Thursday 29 September 2011

Marianne Dashwood

They only see what they want to see. They don't know they're dead.
Cole from The Sixth Sense.

Finding value at the heart of reality. It is a truth that we create our own worlds, up to a point. In noticing what we notice when not under threat there is implicit a scale of valuing. The altering of these constructions is a favourite theme of Jane Austen's. The heroine at the end of the novel has a new world, a more 'real' world. It is more real in that it is more complete, the blank or missed bit is now present. In 'Sense and Sensibility' the modern reader must regret to a degree the punishment of Marianne, it seems too comprehensive and she appears to me at least to be too reduced, too broken to be put together without permanent disability. That is all too often life, sigh!

2 comments:

skholiast said...

I hope you are wrong about Marianne. I think Jane wanted her happy, merely chastened and, well, (a little more) sensible. I think the ones who are irrevocably broken usually remain off-stage in Austen (e.g. Col. Brandon's young ward). But there is no denying that she had it in for gushing as a substitute for thought.

ombhurbhuva said...

Skholiast:
Austen is ambivalent about Marianne's fate I think.
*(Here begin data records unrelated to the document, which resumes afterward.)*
Relaxed structures: Tl4SSe

Films of Tl4SSe with (010) faces were cut to different thicknesses. Each has the bulk's composition, and bare surfaces. Indices refer to the conventional cell of the ordered crystal (C2/m). On the hexagonal axes of the simpler crystal in which S and Se aren't told apart, (010) is of the type {11-20}. The in-plane lattice was held at the bulk's, and all atoms relaxed.

Tl4SSe (C2/m), relaxed in PBEsol (VASP):
{"group": "C2/m", "cell": {"a": 13.491, "b": 4.3, "c": 7.449, "beta": 123.51}, "sites": [["S", "2d", 0, 0.5, 0.5], ["Se", "2a", 0, 0, 0], ["Tl", "4i", 0.1423, 0, 0.4856], ["Tl", "4i", 0.1424, 0.5, 0.9652]]}

The (010) surface of Tl4SSe (C2/m), 4.4 Å film, relaxed in r2SCAN (VASP):
12
Lattice="12.0703 0.0056 0 0.0029 7.4866 0 0 0 15.1833" pbc="T T F"
Tl 4.189 1.515 6.401
Tl 7.884 5.977 6.401
Se 6.037 3.746 6.519
Tl 10.482 1.554 6.788
Tl 1.592 5.939 6.788
S 0.001 3.743 7.371
S 6.035 0.003 7.812
Tl 7.625 2.198 8.395
Tl 4.448 5.294 8.395
Se 0 0 8.664
Tl 1.847 2.231 8.783
Tl 10.226 5.261 8.783

The (010) surface of Tl4SSe (C2/m), 4.4 Å film, relaxed in PBEsol (VASP):
12
Lattice="11.2523 0.0016 0 0.0003 7.4476 0 0 0 15.1833" pbc="T T F"
Tl 3.833 1.454 6.389
Se 5.626 3.725 6.382
Tl 7.419 5.995 6.389
Tl 9.761 1.457 6.81
Tl 1.492 5.992 6.81
S 0 3.724 7.301
S 5.626 0.001 7.882
Tl 7.118 2.269 8.373
Tl 4.135 5.18 8.373
Se 0 0 8.802
Tl 1.793 2.271 8.795
Tl 9.459 5.178 8.795

The (010) surface of Tl4SSe (C2/m), 6.5 Å film, relaxed in r2SCAN (VASP):
18
Lattice="12.0703 0.0056 0 0.0029 7.4866 0 0 0 17.3665" pbc="T T F"
Tl 4.4 1.338 6.65
Tl 10.467 1.487 6.55
Tl 1.607 6.005 6.55
Tl 7.673 6.154 6.65
Se 6.037 3.746 6.671
S 0.001 3.743 6.799
Se 0 0 8.683
S 6.035 0.003 8.683
Tl 7.746 2.495 8.683
Tl 1.708 2.57 8.683
Tl 10.365 4.922 8.683
Tl 4.327 4.997 8.683
S 0.001 3.743 10.567
Tl 4.4 1.338 10.717
Se 6.037 3.746 10.695
Tl 7.673 6.154 10.717
Tl 10.467 1.487 10.816
Tl 1.607 6.005 10.816

The (010) surface of Tl4SSe (C2/m), 6.5 Å film, relaxed in PBEsol (VASP):
18
Lattice="11.2523 0.0016 0 0.0003 7.4476 0 0 0 17.3665" pbc="T T F"
Tl 9.646 1.464 6.6
Tl 1.607 5.985 6.6
Tl 3.998 1.319 6.693
Se 5.626 3.725 6.653
Tl 7.255 6.13 6.693
S 0 3.724 6.793
Se 0 0 8.683
S 5.626 0.001 8.683
Tl 7.237 2.513 8.683
Tl 1.621 2.586 8.683
Tl 4.015 4.936 8.683
Tl 9.632 4.863 8.683
S 0 3.724 10.574
Tl 3.998 1.319 10.674
Se 5.626 3.725 10.714
Tl 7.255 6.13 10.674
Tl 9.646 1.464 10.766
Tl 1.607 5.985 10.766

The (010) surface of Tl4SSe (C2/m), 8.7 Å film, relaxed in r2SCAN (VASP):
24
Lattice="12.0703 0.0056 0 0.0029 7.4866 0 0 0 19.5498" pbc="T T F"
Tl 10.529 1.462 6.555
Se 6.037 3.746 6.582
Tl 1.545 6.031 6.555
Tl 4.389 1.37 6.729
Tl 7.684 6.122 6.729
S 0.001 3.743 6.767
Tl 7.736 2.432 8.595
Tl 4.338 5.06 8.595
S 6.035 0.003 8.721
Tl 1.682 2.568 8.69
Tl 10.391 4.924 8.69
Se 0 0 8.75
S 0.001 3.743 10.829
Se 6.037 3.746 10.799
Tl 4.354 1.178 10.86
Tl 7.719 6.314 10.86
Tl 10.371 1.32 10.955
Tl 1.702 6.172 10.955
S 6.035 0.003 12.782
Tl 1.647 2.376 12.821
Tl 10.426 5.116 12.821
Se 0 0 12.968
Tl 7.578 2.29 12.995
Tl 4.495 5.202 12.995

The (010) surface of Tl4SSe (C2/m), 8.7 Å film, relaxed in PBEsol (VASP):
24
Lattice="11.2523 0.0016 0 0.0003 7.4476 0 0 0 19.5498" pbc="T T F"
Tl 9.767 1.417 6.569
Se 5.626 3.725 6.573
Tl 1.486 6.033 6.569
Tl 4.057 1.32 6.747
S 0 3.724 6.74
Tl 7.195 6.129 6.747
Tl 7.271 2.442 8.6
Tl 3.982 5.007 8.6
Tl 1.633 2.572 8.667
Tl 9.619 4.878 8.667
Se 0 0 8.802
S 5.626 0.001 8.814
S 0 3.724 10.736
Se 5.626 3.725 10.748
Tl 3.993 1.153 10.882
Tl 9.608 1.284 10.95
Tl 1.645 6.165 10.95
Tl 7.259 6.296 10.882
S 5.626 0.001 12.81
Tl 1.569 2.404 12.803
Tl 9.683 5.045 12.803
Se 0 0 12.977
Tl 7.112 2.31 12.981
Tl 4.141 5.14 12.981
Relaxed crystal structures

Na4AgF5 (Immm), relaxed in r2SCAN:
{"group": "Immm", "cell": {"a": 3.266, "b": 4.675, "c": 16.746}, "sites": [["Na", "4i", 0, 0, 0.2043], ["Na", "4i", 0, 0, 0.3977], ["Ag", "2a", 0, 0, 0], ["F", "2d", 0.5, 0, 0.5], ["F", "4j", 0.5, 0, 0.1116], ["F", "4j", 0.5, 0, 0.3012]]}

Na3HgF7 (Cm), relaxed in r2SCAN:
{"group": "Cm", "cell": {"a": 7.869, "b": 7.5, "c": 6.287, "beta": 124}, "sites": [["Na", "2a", 0, 0, 0], ["Na", "4b", -0.0019, 0.2649, 0.4594], ["Hg", "2a", 0.5261, 0, 0.98], ["F", "2a", -0.0666, 0, 0.2939], ["F", "2a", 0.3447, 0, 0.1327], ["F", "2a", 0.6502, 0, 0.7533], ["F", "4b", 0.1429, 0.2749, 0.221], ["F", "4b", 0.365, 0.2127, 0.724]]}

Na3HgF7 (P1), relaxed in r2SCAN:
{"group": "P1", "cell": {"a": 5.943, "b": 6.222, "c": 5.481, "alpha": 78.55, "beta": 107.26, "gamma": 99.12}, "sites": [["Hg", "1a", 0, 0, 0], ["Na", "1a", 0.5546, 0.8219, 0.2886], ["Na", "1a", 0.4535, 0.1919, 0.6821], ["Na", "1a", 0.1392, 0.6315, 0.5891], ["F", "1a", 0.1551, 0.2887, 0.822], ["F", "1a", 0.8621, 0.709, 0.1982], ["F", "1a", 0.7414, 0.1396, 0.0831], ["F", "1a", 0.2513, 0.8557, 0.899], ["F", "1a", 0.2574, -0.005, 0.3561], ["F", "1a", 0.7432, 0.9818, 0.6517], ["F", "1a", 0.4394, 0.5314, 0.5177]]}

Na3InF6 (P21/c), relaxed in r2SCAN:
{"group": "P2_1/c", "cell": {"a": 5.589, "b": 5.842, "c": 9.75, "beta": 123.49}, "sites": [["Na", "2a", 0, 0, 0], ["Na", "4e", 0.2183, 0.06, 0.7376], ["In", "2d", 0.5, 0, 0.5], ["F", "4e", 0.1388, 0.1805, 0.4443], ["F", "4e", 0.2405, 0.7091, 0.4157], ["F", "4e", 0.3984, 0.0743, 0.2644]]}

Na3GaF6 (P21/c), relaxed in r2SCAN:
{"group": "P2_1/c", "cell": {"a": 5.418, "b": 5.68, "c": 9.479, "beta": 124.32}, "sites": [["Na", "2a", 0, 0, 0], ["Na", "4e", 0.2254, 0.0612, 0.7449], ["Ga", "2d", 0.5, 0, 0.5], ["F", "4e", 0.1637, 0.1775, 0.4478], ["F", "4e", 0.2607, 0.7232, 0.428], ["F", "4e", 0.3928, 0.0547, 0.2745]]}

NaPbF3 (R3c), relaxed in r2SCAN:
{"group": "R3c", "cell": {"a": 6.106, "c": 14.682}, "sites": [["Na", "6a", 0, 0, 0], ["Pb", "6a", 0, 0, 0.2235], ["F", "18b", 0.0455, 0.2927, 0.1087]]}

NaPbF3 (Pnma), relaxed in r2SCAN:
{"group": "Pnma", "cell": {"a": 6.401, "b": 8.111, "c": 5.779}, "sites": [["Pb", "4c", 0.0743, 0.25, 0.9843], ["Na", "4b", 0, 0, 0.5], ["F", "4c", 0.4486, 0.25, 0.1424], ["F", "8d", 0.3237, 0.0535, 0.662]]}

NaPbF3 (Pna21), relaxed in r2SCAN:
{"group": "Pna2_1", "cell": {"a": 6.351, "b": 5.789, "c": 8.314}, "sites": [["Pb", "4a", 0.0755, 0.9891, 0.27], ["Na", "4a", 0.0007, 0.5021, 0.0029], ["F", "4a", 0.4494, 0.1305, 0.2501], ["F", "4a", 0.338, 0.6508, 0.0258], ["F", "4a", 0.3049, 0.6831, 0.4283]]}

Na2HgF6 (Pnnm), relaxed in r2SCAN:
{"group": "Pnnm", "cell": {"a": 5.166, "b": 5.854, "c": 9.423}, "sites": [["Na", "4e", 0, 0, 0.1886], ["Hg", "2c", 0, 0.5, 0], ["F", "4g", 0.2005, 0.1925, 0], ["F", "8h", 0.2161, 0.6568, 0.1585]]}

Na2HgF6 (Pnnm), relaxed in r2SCAN:
{"group": "Pnnm", "cell": {"a": 5.06, "b": 5.062, "c": 10.323}, "sites": [["Na", "4e", 0, 0, 0.3346], ["Hg", "2a", 0, 0, 0], ["F", "4g", 0.2608, 0.3165, 0], ["F", "8h", 0.211, 0.8372, 0.1533]]}

Na2HgF6 (P21/c), no spin, relaxed in r2SCAN:
{"group": "P2_1/n", "cell": {"a": 4.144, "b": 5.312, "c": 11.652, "beta": 98.03}, "sites": [["Hg", "2a", 0, 0, 0], ["Na", "4e", 0.4578, 0.4434, 0.1878], ["F", "4e", 0.3539, 0.246, 0.0069], ["F", "4e", 0.215, 0.8214, 0.1376], ["F", "4e", 0.9311, 0.2541, 0.1736]]}

Na5Zr2F13 (C2/m), relaxed in r2SCAN:
{"group": "C2/m", "cell": {"a": 11.559, "b": 5.485, "c": 8.403, "beta": 97.22}, "sites": [["Na", "2a", 0, 0, 0], ["Na", "4i", 0.1642, 0, 0.4278], ["Na", "4i", 0.2778, 0, 0.8454], ["Zr", "4i", 0.4266, 0, 0.255], ["F", "2d", 0, 0.5, 0.5], ["F", "8j", 0.0623, 0.261, 0.249], ["F", "8j", 0.134, 0.2729, 0.9312], ["F", "8j", 0.1821, 0.2616, 0.6431]]}
Relaxed structures: Rb

In pure Rb, a fraction x of the Rb atoms was replaced by Na. Every composition used one cell of 6 atoms, and the atoms and the lattice relaxed.

Rb (Im-3m), relaxed in PBEsol (Quantum ESPRESSO):
{"group": "Im-3m", "cell": {"a": 5.567}, "sites": [["Rb", "2a", 0, 0, 0]]}

Rb2Na (P-3m1), relaxed in PBEsol (Quantum ESPRESSO):
{"group": "P-3m1", "cell": {"a": 7.217, "c": 8.947}, "sites": [["Na", "2d", "1/3", "2/3", 0.2183], ["Rb", "1a", 0, 0, 0], ["Rb", "1b", 0, 0, 0.5], ["Rb", "2d", "1/3", "2/3", 0.7241]]}

Relaxed structures from a DFT study of F on O's site next to Zr on Si's site in SiO2 (P3221)

They can include metastable forms, forms that only their symmetry keeps from distorting, and reference structures, such as a clean host or a free molecule. Many lattices were held, and may come from another functional. Learned potentials proposed many of the starting structures, and made any amorphous part.

A supercell with the defect (1 F, 95 O, 47 Si and 1 Zr atoms, charge -1), relaxed in r2SCAN:
144
Lattice="-12.2981 4.2602 0 -2.4596 -12.7805 0 7.3788 4.2602 10.8321" pbc="T T T"
Si -11.015 -1.951 0.091
Si -6.058 -1.989 0.077
O -11.946 2.593 0.521
O -4.597 -10.283 0.602
O -2.133 -6.178 0.609
O -12.021 -6 0.62
O -7.003 2.529 0.576
O -7.13 -6.004 0.678
O -9.536 -1.714 0.692
O -4.605 -1.726 0.728
O -9.581 -6.869 1.083
O -4.647 -6.784 1.131
O -4.58 1.764 1.124
O -2.166 -11.018 1.167
O -11.982 -2.521 1.25
O -7.078 -2.481 1.23
O -2.107 -2.422 1.175
O -9.465 1.887 1.152
Si -10.98 2.011 1.695
Si -3.635 -10.807 1.793
Si -1.191 -6.653 1.845
Si -11.018 -6.575 1.756
Si -6.086 -6.515 1.802
Si -6.043 1.994 1.761
Si -8.546 -2.232 1.86
Si -3.561 -2.246 1.853
O -11.488 0.569 2.154
O -1.689 -8.111 2.37
O -11.608 -7.94 2.376
O -6.603 0.613 2.375
O -1.711 0.584 2.415
O -6.607 -7.892 2.459
O -4.056 -3.66 2.453
O -9.083 -3.612 2.488
O -10.85 -5.505 2.942
O 1.298 -1.178 2.92
O -3.617 -9.73 2.999
O -5.966 -5.391 2.955
O -8.477 -1.099 3.011
O -5.977 3.084 2.952
O -1.258 -5.62 3.051
O -3.509 -1.171 3.062
Si -2.626 -8.599 3.594
Si -7.54 -8.533 3.611
Si -9.987 -4.328 3.628
Si -5.004 -4.274 3.612
Si -7.492 0.034 3.604
Si -2.619 0.042 3.644
Si -10.061 4.221 3.564
Zr -0.001 -4.272 3.861
O -3.523 -7.408 4.213
O 1.302 1.099 4.23
O -3.588 1.209 4.204
O -8.518 -7.428 4.251
O -11.011 -3.336 4.331
O -5.924 -3.12 4.257
O -8.327 1.203 4.303
O -1.292 -2.977 4.57
O -8.979 -4.922 4.749
O -6.509 -0.606 4.709
O -9.085 3.656 4.72
O -1.726 -9.198 4.795
O -4.101 -4.919 4.784
O -4.142 3.678 4.798
F 1.452 -3.36 4.859
O -1.694 -0.414 4.887
Si 1.177 -6.285 5.335
Si -8.531 -6.308 5.419
Si -3.567 -6.31 5.399
Si -6.041 -1.981 5.395
Si 1.26 2.193 5.42
Si -8.521 2.328 5.44
Si -3.631 2.28 5.418
Si -1.191 -1.773 5.617
O -9.583 -1.813 5.943
O -7.058 -6.122 6.05
O 2.73 2.415 6.041
O -2.113 -6.084 6.059
O -4.607 -1.693 6.076
O -2.174 2.501 6.074
O -7.054 2.627 6.068
O 0.281 -1.491 6.225
O -7.089 -2.47 6.522
O -4.579 -6.821 6.56
O 0.268 1.706 6.604
O -4.632 1.765 6.577
O -7.089 6.009 6.587
O 0.351 -6.874 6.663
O 2.842 -2.31 6.704
O -2.142 -2.188 6.861
Si -8.584 -2.26 7.114
Si -6.034 -6.575 7.212
Si -1.112 -6.578 7.24
Si -6.089 2.036 7.221
Si -1.191 1.97 7.244
Si 3.742 1.978 7.22
Si 1.326 -2.18 7.252
Si -3.676 -2.136 7.315
O -9.049 -3.652 7.802
O -4.169 -3.575 7.842
O 0.779 -3.614 7.779
O -6.651 0.645 7.816
O -1.683 -7.937 7.898
O -1.77 0.609 7.891
O 3.228 0.611 7.903
O -4.092 4.846 7.912
O -5.964 -5.419 8.34
O 3.774 -5.395 8.285
O -1.067 -5.408 8.365
O -5.99 3.111 8.423
O -1.09 3.08 8.417
O 3.802 3.13 8.351
O 1.388 -1.181 8.54
O -3.76 -1.047 8.512
Si 2.294 -8.5 8.961
Si -5.066 -4.255 8.998
Si -0.123 -4.245 8.966
Si -7.587 -0.014 8.962
Si -2.7 0.033 9.086
Si 2.339 -0.011 9.103
Si -0.157 4.231 9.056
Si -5.07 4.267 9.066
O 1.368 -7.347 9.606
O -1.047 -3.099 9.621
O 3.771 -3.146 9.632
O -6.031 -3.165 9.686
O -3.562 1.221 9.732
O -6.022 5.432 9.651
O -1.089 5.391 9.678
O 1.417 1.135 9.765
O -4.057 -4.849 10.108
O 0.819 -4.847 10.142
O -6.651 -0.659 10.116
O 5.675 3.675 10.144
O -1.744 -0.633 10.208
O 3.328 -0.611 10.234
O 0.779 3.631 10.231
O -4.175 3.68 10.27
Si 1.324 -6.24 10.78
Si -6.102 -2.005 10.811
Si -1.179 -2.02 10.81
Si 3.773 -2.049 10.82
Si 6.241 2.315 10.799
Si -1.097 6.564 10.792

A naive 16 year old girl is hardly a match for a hardened blackguard such as Willoughby. It is true that his rearing left him spoilt and self-indulgent but there is a fleeting moment of fantasy when Elinor imagines his rich wife dead and he gratefully united with her sister. There is also the hint that Colonel Brandon may not be so staid for he challenged Willoughby to a duel over his ward and he too had early been crossed in love. Fire under the ashes what! In all of this the chief villain is money. Didn't J.A. herself turn down a match with a rich man when it was practically her duty to accept it given the parlous financial condition of her family.